Tuesday, August 23, 2005
When I worked at Dairy Queen, I used to drive home across the backroads between the town I worked in and the town I lived in. When there was a full moon, I could turn off my lights and drive with the road a silvery ribbon draped through the corn fields.
We used to go on hay rides at least once a year as well, and we'd all pile onto the hay rack and snuggle in close together and someone's dad would pull us through the empty fields. The clouds would be racing across the cold October sky and the moon would glow fiercely and then the whole landscape would go dark when the clouds briefly covered it.
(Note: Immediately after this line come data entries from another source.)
Task: estimate the ML-r²SCAN with HSE06 band edges result for silicon at the boron position in tetragonal potassium tetrahydridoborate (P42/nmc) (remark: further charges may be stable).
Answer: transition level above valence band (0/-1) 5.52 eV

Q: What does ML-r²SCAN+rVV10 with HSE06 band edges give for a tellurium interstitial in tetragonal zinc aluminum telluride (I-4) (remark: further charges may be stable)?
A: The transition level above valence band (0/-1) is 1.88 eV.

Q: What does ML-r²SCAN+rVV10 with HSE06 band edges give for a fluorine-on-sulfur antisite defect in orthorhombic PdSF2 (Pca21) (remark: further charges may be stable)?
A: The transition level above valence band (0/-1) is 1.27 eV.

Task: estimate the ML-HSE06 result for Co on Zr's site in ZrO2 (P21/c) (remark: further charges may be stable).
Answer: transition level above valence band (0/-1) 0.96 eV

Q: What does ML-r²SCAN with HSE06 band edges give for interstitial hydrogen in scheelite-type rubidium metaperiodate (remark: further charges may be stable)?
A: The transition level above valence band (0/-1) is 2.96 eV.

Q: What does ML-HSE06 give for a vanadium-on-aluminum antisite defect in tetragonal aluminium orthovanadate (I41/amd) (remark: further charges may be stable)?
A: The transition level above valence band (0/-1) is 3.72 eV.

Task: estimate the ML-HSE06 result for niobium at the tungsten position in triclinic Cu2WO4 (P-1) (remark: further charges may be stable).
Answer: transition level above valence band (0/-1) 0.65 eV

Task: estimate the ML-r²SCAN with HSE06 band edges result for a missing copper atom in monoclinic Cu2Mg2O3 (Pm) (remark: further charges may be stable).
Answer: transition level above valence band (0/-1) 0.27 eV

They keep saying that there's no evidence that the full moon has any effect on people, keep saying it even as nurses and emergency room doctors and police and suicide prevention hotline attendants say otherwise.
It's hard not to feel there's something, as you stand out in the dark, waiting for the dog to decide if she's just going to sniff or if she'll shit, and you see the moon high over the old ash tree. You want to take everything off and set it aside and put one foot in front of the other. One hand outstretched and then the other. A twist of hip and flip of shoulder. My rhythm in tune with the moon's.
I spend too much time inside, sitting around at my house or standing around at other people's. I want to get out and be in the dark and the moon.
2 Comments:
Go ahead, girl. Get wild with the moon. She's one of us, I think.
As is eating large hunks of roast beef... or so I hear.